Axis Communications is one of the world’s largest security camera manufacturers, and the bug that the Senrio team found affects 249 of their different camera models. Considering that the cameras are used for security and positioned in places like banks and airports, an attack on the video feed could be both extremely lucrative for a hacker and dangerous for the institutions that use the cameras – not to mention their customers: the possible fallout is scary – ranging from sensitive information being stolen, or a robbery being enabled.
But wait – there’s more: it appears this is only the tip of the vine. According to Senrio researchers, who also provided a technical breakdown, the vulnerability was found in the product’s communication layer, in an open source third-party code library called gSOAP managed by Genivia: a web services toolkit used as part of a software stack to enable devices of all kinds to talk to the internet.
Senrio researchers named Devil’s Ivy after the plant: for its ability to spread quickly through code reuse and the fact that it’s nearly impossible to kill – and spread quickly it can. According to Genivia, their gSOAP communications library has had over a million downloads, and services many corporations aside from Axis – including Microsoft, IBM, Adobe and Xerox.
The Senrio team also reported that Axis is a member of the ONVIF Forum, an unofficial international consortium of hardware vendors that includes thousands of companies and is responsible for maintaining software and networking protocols used by members, covering a wide range of physical security products. The members of the forum rely on SOAP to support the ONVIF specifications. Approximately 6% of the forum members use gSOAP.
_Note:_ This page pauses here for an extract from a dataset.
Computed values

dicobalt hexacarbonyl tert-butylacetylene adsorbed on bare RuAl(110), coverage 1.00 per nm², intact / r²SCAN+rVV10 (remark: at best metastable, as a reacted form is lower in r2SCAN+rVV10) / minimum Co-Ru distance between adsorbate Co and surface Ru: 2.63 Å / minimum Co-Al distance between adsorbate Co and surface Al: 2.57 Å / minimum C-Ru distance between adsorbate C and surface Ru: 1.97 Å / minimum C-Al distance between adsorbate C and surface Al: 2.22 Å / minimum O-Ru distance between adsorbate O and surface Ru: 2.18 Å / largest Co-C bond length change, adsorbed minus free molecule: 0.286 Å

Considering these numbers, Senrio researchers estimate that tens of millions of products, including software products and connected devices, are affected by Devil’s Ivy to some degree. Though the reach of the exploitation is difficult to qualify, researchers say that any software or device manufacturer that incorporates gSOAP in their products could be at risk: “Based on our research, servers are more likely to be exploited. But clients can be vulnerable as well, if they receive a SOAP message from a malicious server.”
While Senrio report that Axis addressed the issue swiftly: fixing the vulnerability, releasing patched firmware, notifying Genivia – who also published a patch, and confirming with ONVIF that all forum members are aware of the issue; Devil’s Ivy is out there. This means a countless amount of connected surveillance tools, IoT devices and servers are at risk.
Senrio’s recommendations following their discovery of the vulnerability include:
1. Keeping security devices off the public internet;
2. Placing defense mechanisms like a firewall or utilizing Network Address Translation (NAT) for IoT devices, and
3. Updating software for patches as frequently as required.
While these security practices are imperative, they still don’t guarantee complete safety, and most of them include the human factor – which is always a risky component. When integrating open source software, it’s important to create and comply by the security policies and processes required when working with open source components, in addition to implementing traditional network and cybersecurity practices.
Open Source has always been a great match for IoT solutions. It offers developers an easy mix and match option for practically every IoT development framework and component, hardware, software or operating system. It’s easily scalable, and it offers great solutions for IoT connectivity.
As long as developers continue to rely substantially on open source components to create IoT software and devices that will keep them on top of the market, they need to put open source security management practices in place to ensure re-using the next un-patched Devil’s Ivy. As Dustin Childs, communications manager at Trend Micro, told LinuxInsider: “misunderstood or poorly implemented open source software allows attackers a path to bypass security mechanisms.”
In a reality where being first to market is a priority, and the Software Development Life Cycle (SLDC) can’t suffer bottlenecks or delays – even when they are for enhanced security, an automated tool that runs throughout the SLDC, tracking, detecting and remediating open source vulnerabilities could save organizations from unknowingly opening themselves and their customers to security risks.